> [The task]: Each line of the data below from the one holding "Q: What does" to the one holding "Answer: computed E_g (direct) 1.424", inclusive, is to be reproduced exactly; no other line belongs in the answer.

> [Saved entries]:
First-principles data

Task: estimate the HSE result for SiO₂ (silica) (#14) ((100) biaxial strain, ε_∥ = +1.5%, ε_⊥ = 0).
Answer: computed E_g (direct) 7.426 eV
In experiments on unstrained SiO2 (P42/mnm), the optical gap is 8.75 eV (single crystal, 290 K, optical absorption threshold).

Q: What does PBEsol+D3 give for Ga₂SnTe (#122) (remark: doubtful: the gap is so narrow that the bands may be crossed or inverted)?
A: The computed E_g (direct) is 0.085 eV.

Task: estimate the r²SCAN result for InGa₅P₅As (#156).
Answer: computed E_g (direct) 1.306 eV

Task: estimate the HISS result for Si₇Ge₉ (#156) ([0001] axis strained uniaxially by +1.6%).
Answer: computed E_g (direct) 1.424 eV, strain energy 3.489 meV atom⁻¹ and σ (uniaxial, tension positive) 3.265 GPa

Compound	System	Method	Remark	⁶⁷Zn NMR quadrupolar coupling parameter C_Q [MHz]
amorphous InGaZnO4 of low density (5.24 g/cm³)	Zn atom (bonded to 4 O; 3.84 Å from the defect) at an O vacancy (charge +2; the missing O was bonded to 2 In and 1 Ga; nearest metals In at 2.4 Å, Ga at 2.5 Å, In at 2.6 Å, Ga at 3.2 Å and In at 3.4 Å)	HSE06 on r2SCAN geometries	such values missed their lab check; a learned potential made the glass	24.6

Compound; Symmetry; System; Method; Computed energy band gap [eV]
TiW3CN3; Pmm2; -; LDA; 0.00
monoclinic Cu2CoCrO4; C2/m; +2.4% biaxial strain in the (001) plane, other dimensions held; GGA-PBEsol; 0.66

| Crystal | Symmetry | System | experiment | Method | Result |
|---|---|---|---|---|---|
| Ag1 P1 Sr1 | P63/mmc | - | volume = 23.09 Å³/atom (diffraction) | HSEsol | mean atomic volume 22.6 Å3/atom |
| Cr1 H2 O2 | C2/m | element: Cr | - | PBEsol+U+V | average Hubbard interaction ⟨U⟩ by the linear-response (LR) method 6.92 eV; linear-response inter-site V averaged over the ligands 1.02 eV; d character of the VBM (PBEsol+U+V) 52 % |
| Be3 Cl1 F1 H4 | P1 | - | - | DFT (r2SCAN) | ΔHf -0.89 eV per atom |
| Be1 O8 P2 Si1 | C2 | - | - | DFT (r2SCAN) | modulus of rigidity (G) 45.3 GPa; elastic modulus 83 GPa |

{"formula": "Hf3Te2", "sg": "I4/mmm", "xc": "r2SCAN+rVV10, at 300 K with vibrations", "r2SCAN volume at 300 K including vibrational effects [Å3/atom]": 25.00}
Calculated properties

TcFe2NiO6 [R32], transition: Curie
functional: r²SCAN+U fit to orders
Curie-Weiss temperature by the fit to orders: -976 K

FeO2H2F [Cc]
functional: HSE06
calculated least direct gap: 3.97 eV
Within r²SCAN, Ni8Cu3ZnGa2Ge5 (No. 1) (remark: −0.98 eV and −0.65 eV on other faces) is found to have a ΔE(H*) − ΔE(CH3*) computed with r2SCAN of -0.66 eV.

> [Exercise solution]:
Q: What does PBEsol+D3 give for Ga₂SnTe (#122) (remark: doubtful: the gap is so narrow that the bands may be crossed or inverted)?
A: The computed E_g (direct) is 0.085 eV.

Task: estimate the r²SCAN result for InGa₅P₅As (#156).
Answer: computed E_g (direct) 1.306 eV

Task: estimate the HISS result for Si₇Ge₉ (#156) ([0001] axis strained uniaxially by +1.6%).
Answer: computed E_g (direct) 1.424 eV, strain energy 3.489 meV atom⁻¹ and σ (uniaxial, tension positive) 3.265 GPa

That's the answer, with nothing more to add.